217.21.114.147 - - [14/Apr/2003:05:10:00 +0100] "" 501 - "-" "-"
217.21.114.147 - - [14/Apr/2003:05:10:02 +0100] "CONNECT 64.157.4.83:25
HTTP/1.1" 405 312 "-" "-"
Now, from what I understand, the third line is basically someone trying to use my site as a proxy to connect to a yahoo mail server (to send spam?).
But I'm curious about the two lines before it -- what is generating those square characters? It gives a 501 error, so I know nothing happened, but I'm curious as to what kind of attack or scan this is.
Thanks
I'll be honest with you, I've never seen those squares anywhere but (I think) it was Japanese conversions in either text editors or the like. However, I think that IP Number is in Amsterdam, so that ain't no where near Asia.
At any rate, this will give you something to read in the mean time and bump your post up. Sorry no one has come along sooner.
Be sure of one thing, you will get a definitive answer.
Pendanticist.
The only other thing I can think of is the person was on a dialup, and line noise sent those characters. I know that can happen with telnet, but would HTTP transmit line noise?
it could just be the IP of another proxy, right?
Of that, I do not know.
If windows cannot display a character because you don't have the correct font (usually a problem with languages with a lot of special characters like Japanese, Arabic, Thai, Korean, Hebrew, Chinese etc), it sometimes displayes a square.
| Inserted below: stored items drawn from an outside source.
Computed values

Task: estimate the r2SCANh result for GaZn₃RbS₅ [C2/c].
Answer: formation energy -1.13 eV/atom

Task: estimate the r2SCAN+U result for CuFe3O6 [R3].
Answer: formation energy -1.43 eV/atom

Q: What does r2SCANh give for Nb₁₅CrNi₈O₄₈ [P1]?
A: The formation energy is -2.57 eV/atom.

Task: estimate the r²SCAN result for Ti₂Zr₃Si₃ [P6₃/mcm].
Answer: formation energy -0.89 eV/atom

Q: What does PBEsol give for FeZrSi [Pnma]?
A: The formation energy is -0.84 eV/atom.

Q: What does r²SCAN give for HgMo₃Nb₃ [P4/nmm]?
A: The formation energy is -0.02 eV/atom.

Experimentally, MgBr2 (P-3m1) has a formation enthalpy of -524 kJ/mol (298 K).
Task: estimate the r2SCAN+rVV10 result for CdI2-type magnesium dibromide [P3̄m1].
Answer: formation energy -1.71 eV/atom

Task: estimate the PBEsol result for MAX-phase chromium aluminium carbide.
Answer: formation energy -0.23 eV/atom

Forgive me, but I have many, many fonts installed, yet I have never seen any other language characters in my log files.
Pendanticist.
Actually, those are non-ASCII characters. Either it's a broken client program that puts some random binary garbage into the request string, or it's an attempt to exploit a specific vulnerability of a specific server software by sending some deliberate garbage.
Forgive me, but I have many, many fonts installed, yet I have never seen any other language characters in my log files.
For you to see any foreign characters in your logs, they would have to actually be in there first. ;)
Apart from that, having the right font installed isn't enough to display non-english resp. non-ASCII characters. Your software (eg. the text editor) also needs the meta information about which character set each character is encoded in. If this information is missing, as is the case for a plain text log file, then your editor has little chance of knowing which font to use, and will typically display some special replacement character, such as the boxes shown in the top post.
All this obviously assuming that the data in question actually consists of characters in some character set, and not just arbitrary bytes of binary data.
I notice random drek in my log files once a week or so. Unfortunately some of the codes can function as line feeds, or even end-of-file markers, and mess up my homebrew log reports. Usually it looks like a bug in the client software, but in this case it looks like it could be a deliberate attempt to exploit some kind of server vulnerability.